Lately I’m all “So What” all the time. I sit on my couch and as much as I know my life is pretty awesome as far as single guys lives I have to wonder – what next? So I get married, have some kids, grandkids, etc and then I die?
I remember when I was younger and at church they would talk about the rapture happening. The Lord’s imminent return was constantly a topic of discussion pretty much my entire childhood. I was fixated on it so much so that there were times I would hope that it wouldn’t happen because next week I was going to get to go to Six Flags or get my driver’s license or perhaps a girl I liked might like me back.
That seems like a lifetime ago and now I sit around praying for God to come already. I feel like sometimes I am going through the perfunctory motions of life – making money, paying bills, eating, sleeping – only to kill time, to have something to do before the end, which is really the beginning.
Last week as I was driving to Waco to do some IT work at the nursing home I couldn’t help but feel like my life is wasted. I’ve felt this for quite some time now and I don’t know how to change it. Perhaps this is where people get when they go into missions or they quit their jobs to do something amazing with their lives – like work at an AIDS hospice.

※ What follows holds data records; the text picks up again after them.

Simulation summary

Si-doped antipolar orthorhombic Pbca HfO2 with 6.25% of the cation sites occupied by Si, Hf30Si2O64 SQS supercell, one configuration, matched to the polar phase's (001) plane at -1% biaxial strain, own lowest-energy orientation by HSE06 on r2SCAN+rVV10 geometries (remark: not checked against measurements) => theoretical energy band gap (counting any defect levels) 5.54 eV
free-standing (100) slab of polar orthorhombic (Pca21) ZrO2 with 8 cation layers, polar direction c, at the film's own equilibrium in-plane lattice, areas of the bulk-truncated cell, no surface passivation by r2SCAN+rVV10 (remark: not checked against measurements; the film left that phase as it relaxed, and what it became depends on the search) => lower principal in-plane strain from the bulk's lattice (positive if tensile) -5.31 %, higher principal in-plane strain from the bulk's lattice (positive if tensile) 6.81 %, energy gained by relaxing the in-plane lattice 67.4 meV per cation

First-principles data

Compound	Space group	Theory	Largest magnetic moment from the spin density integrated over an atomic sphere [μB]
CaMg14NiO16	Pmmm	r2SCAN+U	1.66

First-principles data

Q: What does HSE06 give for Zn3Ti2Se3S4 in P-3, No. 147?
A: The theoretical direct gap E_g^dir is 0.97 eV and the theoretical E_gap with SO coupling is 0.84 eV.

Computed values

crystal  space group  case  method  remark  calculated Eg [eV]
PtVO4  No. 109  -  HSE06  -  2.08
potassium sulfate  No. 11  without spin polarization  r2SCAN+rVV10  -  5.85
chalcopyrite BeSnAs2  -  -  HSE06  -  1.33
BiScTe3  No. 10  -  HSE06  -  0.91
Mg2Pt3O8  No. 166  -  HSE06  -  3.51
MgB9N  No. 166  -  HSE06  -  2.39
OsAsP  No. 10  -  an optimally tuned hybrid with spin-orbit coupling  -  0.95
Pr2NiMnO6  No. 14  -  r2SCAN+U  4f levels left out  1.88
According to PBEsol ΔSCF on r2SCAN geometries, a Hf atom (bonded to 6 O at 2.03 to 2.38 Å and 1 Cl at 2.64 Å; bonded to the added Cl; 3.5 Å into the amorphous HfO2 from the electrode's outer plane) at interstitial Cl (2.3 Å into the amorphous HfO2 from the electrode's outer plane) in a stack of amorphous HfO2 sandwiched between TiN(001) electrodes with 5.2 additional O atoms/nm² (remark: atoms' shifts narrowly missed their lab check; one small model of the interface; the stack has a lower, rebuilt form; includes a wider rearrangement of the stack; the oxide's binding energies are probably too high) has a difference of the Hf 4f binding energy from that of gaseous HfF4 (the solid's counted from the Fermi level, and the gas's from the vacuum level) of -8.58 eV.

| formula | space group | functional | result |
|---|---|---|---|
| (H3PO)(PI3) | P1 | r²SCAN+D4 | frequency of the softest optical mode at the Brillouin-zone center 31 1/cm; maximum phonon frequency ω_max at the Gamma point (no NAC) 2461 1/cm |
| aluminum metaphosphate | P2_1/c | r²SCAN+rVV10 | frequency of the softest optical mode at the Brillouin-zone center 52 1/cm; ω_max(Γ) with LO–TO splitting 1369 1/cm |
| RbTlO2 | R-3m | r²SCAN | frequency of the softest optical mode at the Brillouin-zone center 72 1/cm; maximum phonon frequency ω_max at the Gamma point (no NAC) 425 1/cm |
| TiCoB | P-62m | r²SCAN | frequency of the softest optical mode at the Brillouin-zone center 213 1/cm; maximum phonon frequency ω_max at the Gamma point (no NAC) 569 1/cm |
| TaI3Br2 | P6_3/mmc | r²SCAN+rVV10 | frequency of the softest optical mode at the Brillouin-zone center -17 1/cm; ω_max(Γ) with LO–TO splitting 261 1/cm |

1. CrZr$_{2}$O$_{6}$ (space group P$\bar{1}$): r2SCAN+U, harmonic softest zone-centre optic mode frequency (r²SCAN+U, negative when imaginary) 74 1/cm, max. phonon frequency at q = 0 (r2SCAN+U, without NAC) 776 1/cm, lowest phonon frequency at cell-doubling wave vectors (r2SCAN+U, negative if imaginary) -35 1/cm, lowest phonon frequency ω$_{min}$ in r2SCAN+U (negative if imaginary, otherwise set to 0) -35 1/cm, maximum phonon frequency (r2SCAN+U) 797 1/cm
2. B3 beryllium telluride, temperature: 300: HSE06 κ$_{L}$ along the highest-κ$_{L}$ direction (BTE, HSE06, 300 K) 87.10 W m-1 K-1, mean phonon thermal conductivity κ$_{ph}$ at 300 K for isotopically pure material (Boltzmann transport, HSE06) 189.05 W m-1 K-1, HSE06-BTE ratio of four-phonon to total scattering for heat-conducting modes at T = 300 K 10.4 %, phonon mean free path at 50% cumulative lattice thermal conductivity at 300 K (BTE, HSE06) 185.9 nm, lattice thermal conductivity along the a axis at 300 K from the Boltzmann transport equation with HSE06 87.10 W m-1 K-1, κ$_{lat}$ along the b axis at 300 K from the phonon Boltzmann equation in HSE06 87.10 W m-1 K-1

First-principles data

Q: What does PBE0-D3(BJ) give for the gas-phase reaction PdMe2(PMe3)2 → PdMe(PMe3)2 + Me?
A: The d_reactant(Pd-C), leaving ligand is 2.091 Å, the total Wiberg-Mayer bond order to the leaving ligand is 0.55, the relaxed force constant of the bond that breaks is 180 N/m, the q_Bader(leaving ligand) in the reactant is -0.30 e and the vertical bond dissociation energy, electronic energy only is 290 kJ mol⁻¹.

Simulation summary

Task: estimate the PBEsol result for Si: silicon with 1 As and 1 B added, and 3 Si removed, structure fcd8ff.
Answer: energy from the start 0.73 eV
Calculated properties

Calculations on In2Te5(II) (space group C2/c) with r²SCAN+rVV10 yield a shear modulus μ of 11 GPa and a Young's modulus (Y) of 28 GPa.

With r2SCAN meta-GGA, we obtain for Th4Pd15Tl (space group P4/m) a shear modulus μ of 58 GPa and a Young's modulus (Y) of 153 GPa.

Calculated properties

1. SrMg2La (space group P4/mmm): r2SCAN ρλ product along [001] 32.70 10⁻¹⁶ Ω m²
2. TiMnRhSi (space group F-43m, cubic): HSEsol conduction-band effective mass 0.50 mₑ
3. Hf2TaN2 (space group R3m, rhombohedral): PBEsol mean atomic volume 13.1 A^3/atom
4. MgZrCo (space group Cmcm, orthorhombic), at 6 GPa: r²SCAN+rVV10 density of states within about 0.2 eV of the Fermi energy 0.632 states/eV per atom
Simulation summary

r2SCAN+rVV10 predicts that LiDySe2 (R-3m) (remark: 4f moments left out) has a magnetic moment of 0.00 μ_B/atom.
DFT (r2SCAN) predicts that Mo24AuSi7 (Im-3) has a magnetic moment of 0.00 μ_B/atom.
hybrid DFT (HSE06) gives ordered AgIn0.5Al0.5Se2 (#82) a magnetic moment of 0.00 μ_B/atom.
DFT (r2SCAN) gives LiZrGe (#129) a magnetic moment of 0.00 μ_B/atom.
DFT (r2SCAN) gives Mg2CuAg (#123) a magnetic moment of 0.00 μ_B/atom.
DFT (r2SCAN) predicts that ZnPbAsP (#24) has a magnetic moment of 0.00 μ_B/atom.
r2SCAN+rVV10 predicts that Bi2MoO6 (#29) has a magnetic moment of 0.00 μ_B/atom.
r2SCAN+rVV10 gives MgCd4S5 (I-4m2) a magnetic moment of 0.00 μ_B/atom.
DFT (r2SCAN) gives VFeAs2 (#60) a magnetic moment of 0.00 μ_B/atom.
hybrid DFT (HSE06) predicts that Sr2H2Te (#164) has a magnetic moment of 0.00 μ_B/atom.
r2SCANh gives Mg15PdS16 (#229) a magnetic moment of 0.00 μ_B/atom.
DFT (r2SCAN) predicts that Ni15O16 (C2/m) (remark: the magnetic order is undecided) has a magnetic moment of 0.00 μ_B/atom.
DFT (r2SCAN) predicts that Al2AsP (P-4m2) has a magnetic moment of 0.00 μ_B/atom.
r2SCAN+rVV10 gives Ruddlesden-Popper Ba3Zr2S7 (#139) a magnetic moment of 0.00 μ_B/atom.
DFT (r2SCAN) predicts that NiAs-type TiSb (remark: the magnetic order is undecided) has a magnetic moment of 0.00 μ_B/atom.
r2SCANh predicts that Bi15AlO24 (#1) has a magnetic moment of 0.00 μ_B/atom.
r2SCAN+rVV10 gives rock-salt YS (Fm-3m) a magnetic moment of 0.00 μ_B/atom.
HSE06+D3 gives As2Te2S (#166) a magnetic moment of 0.00 μ_B/atom.
r2SCAN+rVV10 gives CsDy2Ag3Te5 (#63) (remark: 4f moments left out) a magnetic moment of 0.00 μ_B/atom.
r2SCAN+rVV10 gives La2AuIn3 (Pmm2) (remark: the magnetic order is undecided) a magnetic moment of 0.07 μ_B/atom.
r2SCAN+rVV10 gives Nb2H (#21) a magnetic moment of 0.00 μ_B/atom.
DFT (r2SCAN) gives Nd6RhTe5 (C2/m) (remark: 4f moments left out; the magnetic order is undecided) a magnetic moment of 0.09 μ_B/atom.
DFT (r2SCAN) predicts that AgV3O8 (#11) has a magnetic moment of 0.00 μ_B/atom.
r2SCAN+rVV10 gives Ni4Pt5 (#139) a magnetic moment of 0.61 μ_B/atom.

Simulation summary

r2SCAN gives V substituting for Ti (site 1 of 4) in Ti6CN5 (P2/m) (16.7% V) a density of states within about 0.4 eV of the Fermi level of 0.413 states/eV per atom.
PBEsol predicts that Si4Ge3C (P-43m) has a density of states within about 0.4 eV of the Fermi level of 0.112 states/eV per atom.
LDA gives a C-on-N substitution in delta′-dititanium nitride (1-in-10 replacement) a density of states within about 0.4 eV of the Fermi level of 0.506 states/eV per atom.
PBE gives NbSiC2 (P3m1) a density of states within about 0.4 eV of the Fermi level of 0.369 states/eV per atom.
r2SCAN predicts that Zr substituting for Sc in B2 ScRu (Pm-3m) (12.5% Zr) (remark: doubtful) has a density of states within about 0.4 eV of the Fermi level of 0.717 states/eV per atom.
PBE predicts that a Ga-on-Si substitution (next to 3 Si and 1 Sn) in ordered Si0.5Ge0.25Sn0.25 (P3m1) (dopant: Ga, 12.5%) has a density of states within about 0.4 eV of the Fermi level of 0.142 states/eV per atom.
r2SCAN+rVV10 gives Au2Pt3Ag (C2) a density of states within about 0.4 eV of the Fermi level of 0.706 states/eV per atom.
PBEsol predicts that Ag3Sb (Pmm2) has a density of states within about 0.4 eV of the Fermi level of 0.284 states/eV per atom.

When the loss of SiH₃ from Se(SiH₃)Cl to give SeCl in the gas phase is calculated with B2GP-PLYP-D3(BJ)//ωB97X-D3(BJ) (remark: not checked against measurements), the energy required to break the bond at T = 0 K is 2.98 eV. We ran ωB97M-V//ωB97X-D3(BJ) on the gas-phase dissociation Mo(EtCp)2 → Mo(EtCp) + EtCp (remark: not checked against measurements) and found that its energy required to break the bond at T = 0 K is 5.56 eV. We ran CCSD(T)//ωB97X-D3(BJ) on gas-phase MoHCl₃ fragmenting into MoHCl₂ and atomic chlorine (remark: not checked against measurements) and found that its energy required to break the bond at T = 0 K is 3.87 eV. We ran r2SCAN-D4//ωB97X-D3(BJ) on the gas-phase dissociation SiH2(NEtMe) → SiH2 + NEtMe (remark: not checked against measurements) and found that its energy required to break the bond at T = 0 K is 3.06 eV.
First-principles data

hydroxylated (101) face of α-cristobalite SiO2 with 4.9 OH nm⁻² present as single silanols, gain peak (mostly the O-H stretch of hydrogen-bonded OH bonded to Si; the higher in wavenumber of 2 such) in the infrared difference spectrum (after less before, reacting groups only, field normal to the surface, 20 cm-1 line width) of the step O-H* + Mo(NtBu)2(NMe2)2 → O-Mo(NtBu)2(NMe2)* + HNMe2, 1.6 nm² supercell / r2SCAN+rVV10 (remark: not checked against measurements; the product may have lower forms) / IR intensity gain per cell, expressed as a single line of equal peak height: 18 km/mol
Ga(H2PO4)(OH)(H2O)4⁺ (aq), octahedral, singlet, ligand bound by 1 phosphoryl O, protonated at phosphoryl O ×2; ligand, in any protonation state: phosphate / B3LYP-D4/C-PCM with no outer waters / bond length from Ga to the ligand's phosphoryl O: 1.938 Å / Ga–O(hydroxide) bond distance: 1.854 Å / shortest Ga–O(aqua) bond length: 2.041 Å / greatest gallium–oxygen bond length to an aqua ligand: 2.080 Å
CH3CH2CH2CH3(ads) → CH3CH2CH2CH2(ads) + H(ads) on the Ru(10-11) surface / harmonic transition-state theory on RPBE//rev-vdW-DF2 / 300 °C reverse rate constant per site at unit coverages, log10(k/s⁻¹): 5.8 / log10 of the reaction probability per gas-surface collision at 300 °C: -11.7
isolated neutral Lu–Os diatomic system, lowest-energy state found, zero impact parameter, as a function of c.m. collision energy / scalar-relativistic ωB97M-V (remark: not checked against measurements; lacks spin-orbit coupling, which matters here) / distance of closest approach at 1 eV: 1.824 Å / distance of closest approach at 3 eV: 1.746 Å / distance of closest approach at 10 eV: 1.589 Å / distance of closest approach at 30 eV: 1.411 Å / distance of closest approach at 100 eV: 1.186 Å
CsCl-type MgPd, at the r2SCAN equilibrium geometry / r2SCAN+SOC + Boltzmann transport with a constant mean free path (remark: the same calculation in r2SCAN missed its lab check; the lattice has imaginary phonons at 295 K in one or more functionals) / ordinary Hall coefficient for ωcτ ≪ 1 at 295 K (RH < 0 for electrons): -0.629 ×10⁻¹⁰ m³/C
wurtzite AlN in P6_3mc, B on the Al site complexed with C on the N site (B_Al–C_N), most favourable atomic arrangement for each defect charge / HSE06 hybrid DFT (remark: it may have changed its form; not checked against measurements) / change in defect formation energy at -2% biaxial strain in the (001) plane for charge state 0: -288 meV
V_O filled by one H in amorphous In-Zn-O, In:Zn = 5:1, mean over the 3 sites having 3 In and 1 Zn as neighbours / HSE06 hybrid DFT (remark: a learned potential made the glass; not checked against measurements) / H incorporation energy per atom in the vacancy, referenced to H2 gas, charge +2 when empty and +1 when filled, Fermi level at the CBM (negative is favorable): 0.00 eV / H incorporation energy per atom in the vacancy, referenced to H2 gas, charge 0 when empty and +1 when filled, Fermi level at the CBM (negative is favorable): -0.85 eV
gaseous WOCl2⁺, doublet, cation of: dichlorooxotungsten / ωB97X-D3(BJ) / internuclear separation R(W–O): 1.650 Å / distance between the central W atom and a coordinating Cl atom: 2.179 Å / Cl–W–Cl angle: 123 ° / θ(Cl–W–O): 112 °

DFT results

| Compound | Space group | Case | Theory | Mean atomic volume [Å³ per atom] |
|---|---|---|---|---|
| tetragonal Sc4BSb2 | I4/mmm, no. 139 | - | SevenNet-0 (machine-learned potential) | 22 |
| orthorhombic Ca3Mg | Cmcm, no. 63 | ε_[001] = +0.75%, uniaxial | r²SCAN | 38 |
| Cd4Hg2S5Se | P3m1 | - | GGA-PBEsol | 26 |
| tetragonal ZrNbV2N4 | P4/mmm, no. 123 | - | r²SCAN | 11 |
| InAl2B2As5 | P1 | Cm order with 37% unlike pairs | MACE-MPA-0 (machine-learned potential) | 20 |
| monoclinic Pb3SnSeTe2S | C2, no. 5 | - | HSE | 31 |
| tetragonal Mn5Fe2Ni7 | P4/mmm, no. 123 | - | MEAM (force field) | 12 |
| tetragonal Ir5Ni3 | I-4m2, no. 119 | (001) plane strained biaxially by -1.6% | r²SCAN | 13 |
DFT results

At the DFT-r2SCAN level, the (001) surface plane of AgInGeSe2S2 [C2, monoclinic] shows a γ_surf of 0.41 J/m².
According to DFT-r2SCAN, Sr6CuNi4O15 [C2, monoclinic] has a bulk modulus B of 113 GPa.
At the DFT-r2SCAN level, Hf12O23 [P1, triclinic] shows a formation enthalpy of -3.70 eV/atom.
At the DFT-r2SCAN level, the (110) surface plane of inverse spinel NiFe2O4 [Imma, orthorhombic] shows a γ_surf of 1.45 J/m².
DFT results

Crystal	System	Method	Highest filled level relative to the vacuum (on the atom's side) [eV]	Lowest empty level relative to the vacuum (on the atom's side) [eV]
one manganese atom on free-standing monolayer 1H-WSe$_2$ with oxygen in place of one selenium of the upper face	where it lands from above, in a periodic sheet of 81 atoms	HSE06+rVV10 on r²SCAN+rVV10 geometries	-4.06	-3.57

First-principles data

Crystal, Symmetry, Case, observed, Theory, Remark, Result
CuSbTe2 (copper antimony ditelluride), R3m, -, -, PET-OMat-S (machine-learned potential), -, E_f 0.07 eV/atom
GeSiN2O, Cm, -2.4% biaxial strain in the (001) plane, -, GW (G0W0@PBEsol), -, computed bandgap energy 6.09 eV
InGa2Al3N6, Cm, -, -, GGA-PBEsol, -, computed bandgap energy 1.88 eV
BaSc2Si2O8, P-3c1, -, -, GGA-PBE, -, volume per atom 17.1 Å^3/atom
CaCd2, I4/mmm, -, -, PET-OMat-S (machine-learned potential), doubtful: it relaxed to a cell whose proportions differ from the given one's by over 8%, volume per atom 26.7 Å^3/atom
Ti2RhCu, P4/mmm, -, -, vdW-DF-C09, doubtful: it includes the strain energy of another functional's geometry, E_f -0.42 eV/atom
NbWTi2O8, Pm, +1.2% biaxial strain parallel to (100), -, GGA-PBE, -, electronic density of states near the Fermi level (within about 0.4 eV) 0.455 states/eV per atom
westerveldite (iron arsenide), -, +1.6% biaxial strain parallel to (001), unstrained FeAs (Pnma): volume 13.82 Å³/atom (diffraction), MACE-MPA-0 (machine-learned potential), -, volume per atom 13.5 Å^3/atom
Co3PtSi4, R3, -, -, GGA-PBE, doubtful: it includes the strain energy of another functional's geometry, E_f -0.51 eV/atom
ordered PtGe0.25Si0.75, Pm, -, -, PET-OMat-S (machine-learned potential), -, volume per atom 15.7 Å^3/atom
BaSrHfNbO6, F-43m, -, -, SevenNet-l3i5 (machine-learned potential), -, E_f -3.03 eV/atom
BaMnPSb, I4/mmm, -, -, revPBE, -, maximum site-projected spin moment 3.140 Bohr magnetons
CuPtNiGa, F-43m, -, -, GGA-PBE, -, unit-cell edge length a 5.954 Å; mass density 12.18 g/cc; mean nearest-neighbour (NN) spacing 2.578 Å
NaAg2SbS4, I-42m, -, -, GGA-PBEsol, -, computed bandgap energy 0.56 eV
CrPtS4, P2/m, +2% biaxial strain parallel to (100), -, rVV10, -, total magnetic moment per atom 0.41 μB/atom
ordered Hg0.5Zn0.5S, P3m1, pressure: 2 GPa, -, PET-OMat-S (machine-learned potential), -, volume per atom 22.7 Å^3/atom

DFT results

amorphous InGaZnO4, O atom (bonded to 2 In, 1 Ga and 1 Zn; 2.75 Å from the defect) at an O vacancy holding one H (charge +1; as H on metal; the missing O was bonded to 2 In and 1 Ga; nearest metals Ga at 1.9 Å, In at 2.1 Å, In at 2.7 Å, In at 3.5 Å and In at 3.6 Å); r2SCAN (remark: such values missed their lab check; a learned potential made the glass); ¹⁷O quadrupole coupling constant (C_Q): 2.45 MHz; EFG asymmetry parameter η: 0.41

{"compound": "ordered CuGaSe0.5Te1.5", "space_group": "Cm, #8", "method": "r²SCAN", "density ρ [g/cm3]": 5.812, "average distance from each atom to its closest neighbor [angstrom]": 2.494, "unit-cell edge length a [angstrom]": 11.80, "lattice parameter b [angstrom]": 8.417, "unit-cell edge length c [angstrom]": 8.380, "∠(a, c) of the conventional cell [degrees]": 90.27}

Experimentally, unstrained MnGeN2 (Pna21) has an ordered moment of 3.5 μB (for Mn, 298 K).
Task: estimate the DFT-PBE result for trigonal MnGeN2 in No. 156 (+1% (0001) biaxial strain) (remark: not the ground state).
Answer: mean Fermi velocity 2.540 10⁵ m/s, largest spin moment on one atom 2.684 μB and mean in-plane stress, positive in tension 0.248 GPa

Task: estimate the r²SCAN+D4 result for In2GaPAs2 in Cm (-1% biaxial strain in the (001) plane).
Answer: volume 25.0 Å³/atom

Q: What does DFT-PBE give for rhombohedral PbHgS2 in No. 160?
A: The hole mass (harmonic mean over directions) is 0.739 m_e.

Task: estimate the DFT (LDA) result for L12 NbRh3.
Answer: density of states within about 0.2 eV of the Fermi level 0.598 states/eV per atom and mean Fermi velocity 5.075 10⁵ m/s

{"compound": "Si3Ge", "space_group": "No. 115", "method": "GFN1-xTB (tight binding)", "frequency of the highest optical mode at Γ in the computed cell [cm⁻¹]": 435.2, "enthalpy of mixing ΔH_mix with respect to pure Fd-3m silicon and Fd-3m germanium [meV atom⁻¹]": -71.54}
{"compound": "Al2InGaP4", "space_group": "No. 111", "method": "CHGNet 0.3.0 (machine-learned potential)", "frequency of the highest optical mode at Γ in the computed cell [cm⁻¹]": 289.4, "mixing energy relative to In3GaP4 and Al3GaP4 in the P-43m structure [meV atom⁻¹]": -15.32}
{"compound": "Ca3AsSb", "space_group": "Pm-3m", "method": "MACE-MPA-0 (machine-learned potential)", "frequency of the highest optical mode at Γ in the computed cell [cm⁻¹]": 309.8}
{"compound": "Be4SeS3", "space_group": "No. 215", "method": "LAK", "frequency of the highest optical mode at Γ in the computed cell [cm⁻¹]": 666.3, "mixing energy relative to BeSe and BeS in the F-43m structure [meV atom⁻¹]": 14.32}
The (110) face of NiFe₂Se₄ [#12] (thickness t = 9.9 Å) was studied in r2SCAN+rVV10 (remark: doubtful: it includes the strain energy of another functional's geometry), where its surface energy equals 0.52 J/m².

Within HSE, ordered In₀.₅Al₀.₅Se [#9] is found to have a calculated widest gap near the Fermi level of 1.146 eV and a calculated gap between filled and empty levels of 1.146 eV.

LaScGa₂ [#123] was studied in r²SCAN, where its density of states within about 0.4 eV of the Fermi level equals 0.580 states/eV per atom.

Within HSE, platinum diselenide [#205] is found to have a volume of 19.4 Å³ per atom. In experiments on PtSe2 (P-3m1), the volume is 20.18 Å³/atom (diffraction).

Within r²SCAN, As_O (site 3 of 3) in strontium orthostannate [#138] (1 out of 16) is found to have a substitution energy of 6.33 eV.

The (100) face of Cs₂NiBr₅ [#107] (thickness t = 18.8 Å) was studied in vdW-DF-C09, where its largest spin moment on one atom equals 0.674 μB.

Neutral V_Al in Al₂SnO₅ [#63] (periodic cell with 48 atoms) was studied in HSE, where its mean outward shift of the defect site's first shell of neighbours equals 0.178 Å and its largest shift of a host atom equals 0.330 Å.

Within r²SCAN, neutral V_Al (12-fold site) in TiIrAl₅ [#123] (relative to the pure elements, supercell of 28 atoms) is found to have a formation energy of 1.74 eV.

Mo2Cr3C2 [C2/m] was studied in r²SCAN, where its mean distance from Mo to its 2 nearest neighbours equals 2.252 Å.

Within r2SCAN+SOC, NbPd₅Ag₂ [#69] is found to have a density of states within about 0.4 eV of the Fermi level of 0.447 states/eV per atom.

Pb substituting for In in YInO3 [P63cm] (1 in 6) was studied in vdW-DF2, where its substitution energy equals 2.02 eV.

Within r2SCAN+rVV10, neutral Oᵢ in CoPd₆Zn [#123] (periodic cell with 32 atoms) is found to have a density of states within about 0.4 eV of the Fermi level of 0.837 states/eV per atom, a spin polarisation near the Fermi level of -25.40 % and a largest spin moment on one atom of 2.322 μB.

Calculated properties

| formula | system | functional | remark | result |
|---|---|---|---|---|
| SiO2 (amorphous, dried, strained and exposed Si, free OH: 1.4/nm²) | C atom (in C6H16HfN2; bonded to 3 H and N; C-N 1.44 Å) of reacted Hf(NEtMe)4 (split into C6H16HfN2 (on O and Si) and 2 × C3H8N (on Si)), adsorption density 0.69 nm⁻² | PBEsol ΔSCF on r2SCAN+rVV10 geometries | not checked against measurements; one small patch, and a learned potential made the glass; the surface is metastable, as it has a lower form; other products may be lower | core-level C 1s binding-energy shift (relative to C bonded to 3 H and N in gaseous Hf(NEtMe)4) 0.54 eV |
| surface-hydroxylated m-HfO2(-111) (2.3 OH_t and 2.3 OH_br per nm²) | C atom (in C5H13O2Si; bonded to 3 H and C) of the adsorbed product of the step O-H* + Si(nPr)(OMe)3 → O-Si(nPr)(OMe)2* + MeOH, adsorption density 0.76 nm⁻² | HSE06 ΔSCF on r2SCAN+rVV10 geometries | not checked against measurements; the product may have lower forms | core-level C 1s binding-energy shift (relative to C bonded to 3 H and C in gaseous Si(nPr)(OMe)3) -0.49 eV |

formula & space group & system & functional & remark & enthalpy of formation [eV per atom] \\
\hline
K2Pb2O3 & I213 & - & r²SCAN & - & -1.4 \\
MnAu2Ga & Fm-3m & - & OFR2 & - & -0.1 \\
Ba2F2ClBr & P4mm & - & PBEsol & - & -3.3 \\
Zn6S5O & Pm & - & HSE06 & - & -1.0 \\
SrZnInGe2 & Imm2 & - & optB88-vdW & - & -0.3 \\
Rb2AsPS4 & P1 & - & optPBE-vdW & - & -0.8 \\
CaAuAs & I41md & - & r²SCAN & doubtful: it includes the strain energy of another functional's geometry & -0.9 \\
ordered Ba0.5Sr0.5Cl2 & P4/mmm & 1/1 superlattice & LDA & - & -2.9 \\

But even those things would only bring a marginal amount of joy compared to knowing what is in store for me when I leave this planet. I think sometimes it would be better not to know. Like maybe if growing up all I was ever told was that by believing in Christ kept me from going to hell and then right at the last minute – SURPRISE! – you’re going to the most awesome place, a place beyond all human comprehension. But instead I am like that kid who is told 6 months beforehand that he is going to get to go to Disney World and that 6 months seems like an eternity.
Maybe the entire purpose of this life is only to make us really appreciate heaven, these trials, these struggles, this inanity of life, perhaps without it we would just take heaven for granted.
And all of this just takes me back to my original point – if you don’t believe in God then what in the world get’s you out of bed in the morning? What motivates you? What keeps you from saying – So What?